Columnist blasted online after piece on 'chestless, man-like' female Olympians

Columnist blasted online after piece on 'chestless, man-like' female Olympians

ISTANBUL - Hürriyet Daily News
Columnist blasted online after piece on chestless, man-like female Olympians

Olympians (L to R) Sanya Richards-Ross of the United States, Yarisley Silva of Cuba and Federica Pellegrini of Italy. Yüksel Aytuğ wrote female Olympians looked like men. AP, AFP, REUTERS photos

Turkish columnist Yüksel Aytuğ caused an online firestorm on Aug. 8 after penning an article that criticized the Olympic Games for "killing womanhood."
 
Aytuğ's piece, titled "Womanhood is dying at the Olympics," was published in daily Sabah and the paper's website but quickly spread after angering readers by saying the Olympic Games were destroying the female figure by distorting women's bodies and that points should be added to female Olympians based on how feminine they looked. 
 
Aytuğ said women's associations should protest the Games and added that it was enough for him to "take a look at female swimmers" to reach that opinion. 
"Broad-shouldered, flat-chested women with small hips; [they are] totally indistinguishable from men.
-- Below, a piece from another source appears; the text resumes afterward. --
First-principles data

Task: estimate the VASP (PBEsol, Makov-Payne) result for three-coordinated fluorine next to tin and scandium in polar-phase HfO2 with Δμ(O) set to −2 eV.
Answer: depth of the first electron 1.17 eV, relaxation energy of the first electron 1.13 eV, optical depth of the first electron 2.30 eV and binding energy 0.261 eV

Their breasts – the symbol of womanhood, motherhood – flattened into stubs as they were seen as mere hindrances to speed," Aytuğ said. 
 
"I am not even talking about female javelin throwers, shot-put athletes, weightlifters, wrestlers and boxers," Aytuğ said. “Their appearance is just pathetic.”
 
Aytuğ said the Olympics forced women to "look more like men" in order to be successful and wrote about an ongoing "sporting violence against women," while criticizing what he called an understanding of "the manlier you look the more successful you are."
 
The columnist concluded by saying that female Olympians should be rewarded with additional bonus points based on how "feminine" they looked. "Otherwise we will destroy the grace and naïveté of women through the Olympics," he concluded.
 
Aytuğ was harshly criticized both by Twitter users and his female colleagues, who accused him of sexism and reducing the female identity to mere appearances. 
 
Melis Alphan of daily Hürriyet called Aytuğ's approach to women "sad," saying the writer "apparently had no idea of what the women's associations did" when suggesting that they protest the Olympics. 
 
Columnist Banu Tuna rhetorically asked Aytuğ if he deemed the term "woman" as a collection of breasts, legs and hips and suggested Aytuğ watch lingerie fashion shows instead of the Olympics. "Altuğ's column suggests the 'grace and naïveté' of women will be saved by Victoria's Secret angels," Tuna said.
 
The words "Yüksel Aytuğ" remained a worldwide trending topic on Twitter for several hours as users went on to slam the columnist. The tweets ranged from honest to tongue-in-cheek criticisms to straight-out insults. 
 
Some few users, however, said Aytuğ's views that women were subjected to forms of training that made their bodies lose their feminine appearance could have been acceptable if he had not become "lost" in his column by "delving too deeply into breasts and buttocks."